§ **HOW TO COMPLETE THIS TASK**
According to the passage on voids in FFF-printed carbon fiber composites, what defects increase in specimens with a 100% infill density?

A common printing defect in FFF of fiber-reinforced composites is the formation of voids [1,6,7]. However, the defects of the voids type contained in the filament are transformed into voids in the printed beads. Previous studies [1,6,7] have demonstrated that voids (triangular or different in shape) formed during FFF manufacturing will act as stress concentrators that will reduce the mechanical performance of the parts. Therefore, a thorough understanding of the structure and mechanics of FFF of carbon fiber composites is required. Based on the microstructure results for the four infill densities used in the manufacture of PAHT CF15 specimens by FFF technology, it can be mentioned that an increase in infill density leads to a decrease in the voids at the bead–bead interface. However, in specimens with a 100% infill density, the increase in interlayer defects (unbonding of layers or the appearance of cracks) is found. In the future, the authors intend to continue research in order to reduce the formation of interbeads and interlayer voids by decreasing the thickness of the deposited layer because a thinner layer could increase the adhesion between beads and layers, as well as mechanical properties, as mentioned in the studies presented in [7,12].

§ **INFORMATION PROVIDED**
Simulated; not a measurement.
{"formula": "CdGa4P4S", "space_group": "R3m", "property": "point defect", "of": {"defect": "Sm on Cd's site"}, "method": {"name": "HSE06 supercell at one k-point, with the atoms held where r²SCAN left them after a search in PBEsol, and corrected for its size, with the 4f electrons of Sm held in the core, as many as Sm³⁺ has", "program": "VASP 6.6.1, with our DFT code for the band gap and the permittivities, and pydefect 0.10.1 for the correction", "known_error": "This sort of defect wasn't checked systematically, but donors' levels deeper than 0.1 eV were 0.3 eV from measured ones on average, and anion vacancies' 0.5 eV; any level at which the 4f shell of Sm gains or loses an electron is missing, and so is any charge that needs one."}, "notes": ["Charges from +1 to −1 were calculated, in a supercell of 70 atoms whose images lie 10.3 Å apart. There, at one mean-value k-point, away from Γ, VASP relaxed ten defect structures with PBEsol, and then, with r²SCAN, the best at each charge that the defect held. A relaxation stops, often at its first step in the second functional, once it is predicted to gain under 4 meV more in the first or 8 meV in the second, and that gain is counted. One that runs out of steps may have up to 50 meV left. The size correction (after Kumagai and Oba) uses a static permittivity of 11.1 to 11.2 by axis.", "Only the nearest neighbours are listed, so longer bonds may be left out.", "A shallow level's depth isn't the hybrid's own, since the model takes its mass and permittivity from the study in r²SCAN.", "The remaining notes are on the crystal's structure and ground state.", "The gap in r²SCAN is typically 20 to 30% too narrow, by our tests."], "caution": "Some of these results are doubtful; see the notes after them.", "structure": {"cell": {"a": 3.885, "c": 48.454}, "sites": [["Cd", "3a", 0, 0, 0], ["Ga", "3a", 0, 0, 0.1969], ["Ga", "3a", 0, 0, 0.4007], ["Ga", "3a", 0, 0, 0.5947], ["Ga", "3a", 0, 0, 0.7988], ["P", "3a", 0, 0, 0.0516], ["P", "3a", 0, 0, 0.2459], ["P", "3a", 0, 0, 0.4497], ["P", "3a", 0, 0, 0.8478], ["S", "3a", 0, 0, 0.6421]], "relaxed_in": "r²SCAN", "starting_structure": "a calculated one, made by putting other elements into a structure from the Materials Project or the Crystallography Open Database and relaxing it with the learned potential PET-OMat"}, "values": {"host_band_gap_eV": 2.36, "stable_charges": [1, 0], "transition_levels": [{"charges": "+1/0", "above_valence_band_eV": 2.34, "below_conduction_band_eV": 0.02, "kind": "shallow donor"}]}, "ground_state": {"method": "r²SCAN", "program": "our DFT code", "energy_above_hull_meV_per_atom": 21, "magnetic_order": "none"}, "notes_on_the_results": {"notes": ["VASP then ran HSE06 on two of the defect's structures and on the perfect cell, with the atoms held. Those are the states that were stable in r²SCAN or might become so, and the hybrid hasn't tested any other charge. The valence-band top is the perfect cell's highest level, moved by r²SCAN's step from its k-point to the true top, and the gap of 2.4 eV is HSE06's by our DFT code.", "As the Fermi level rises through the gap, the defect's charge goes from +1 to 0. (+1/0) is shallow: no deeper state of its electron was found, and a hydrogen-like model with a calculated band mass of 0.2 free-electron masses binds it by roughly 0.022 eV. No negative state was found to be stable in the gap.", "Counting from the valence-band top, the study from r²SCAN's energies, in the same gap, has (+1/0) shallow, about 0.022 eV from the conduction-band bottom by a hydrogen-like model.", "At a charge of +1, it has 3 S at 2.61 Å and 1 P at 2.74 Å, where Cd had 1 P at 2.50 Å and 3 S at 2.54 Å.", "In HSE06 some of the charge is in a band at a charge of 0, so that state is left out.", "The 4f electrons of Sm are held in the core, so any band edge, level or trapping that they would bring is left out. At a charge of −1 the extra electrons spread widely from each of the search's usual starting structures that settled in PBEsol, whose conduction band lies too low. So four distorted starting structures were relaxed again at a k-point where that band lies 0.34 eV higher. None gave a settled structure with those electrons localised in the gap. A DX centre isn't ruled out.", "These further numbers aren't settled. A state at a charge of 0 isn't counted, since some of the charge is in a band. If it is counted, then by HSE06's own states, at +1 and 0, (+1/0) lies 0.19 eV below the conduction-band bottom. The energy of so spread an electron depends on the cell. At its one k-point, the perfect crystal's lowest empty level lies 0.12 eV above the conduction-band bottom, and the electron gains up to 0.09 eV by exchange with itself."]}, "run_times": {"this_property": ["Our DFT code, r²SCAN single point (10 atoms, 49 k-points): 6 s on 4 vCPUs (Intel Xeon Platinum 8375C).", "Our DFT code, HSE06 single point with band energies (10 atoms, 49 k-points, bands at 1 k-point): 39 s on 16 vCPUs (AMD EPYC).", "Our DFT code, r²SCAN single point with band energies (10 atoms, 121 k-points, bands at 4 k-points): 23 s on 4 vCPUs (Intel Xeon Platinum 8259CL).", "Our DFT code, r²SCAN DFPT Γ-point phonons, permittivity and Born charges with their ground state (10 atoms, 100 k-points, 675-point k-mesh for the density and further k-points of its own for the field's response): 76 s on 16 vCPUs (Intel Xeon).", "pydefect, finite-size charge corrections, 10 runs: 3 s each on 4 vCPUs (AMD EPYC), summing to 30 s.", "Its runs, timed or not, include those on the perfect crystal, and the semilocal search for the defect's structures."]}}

§ **OUTPUT FOR THIS EXERCISE**
Interlayer defects (unbonding of layers or the appearance of cracks).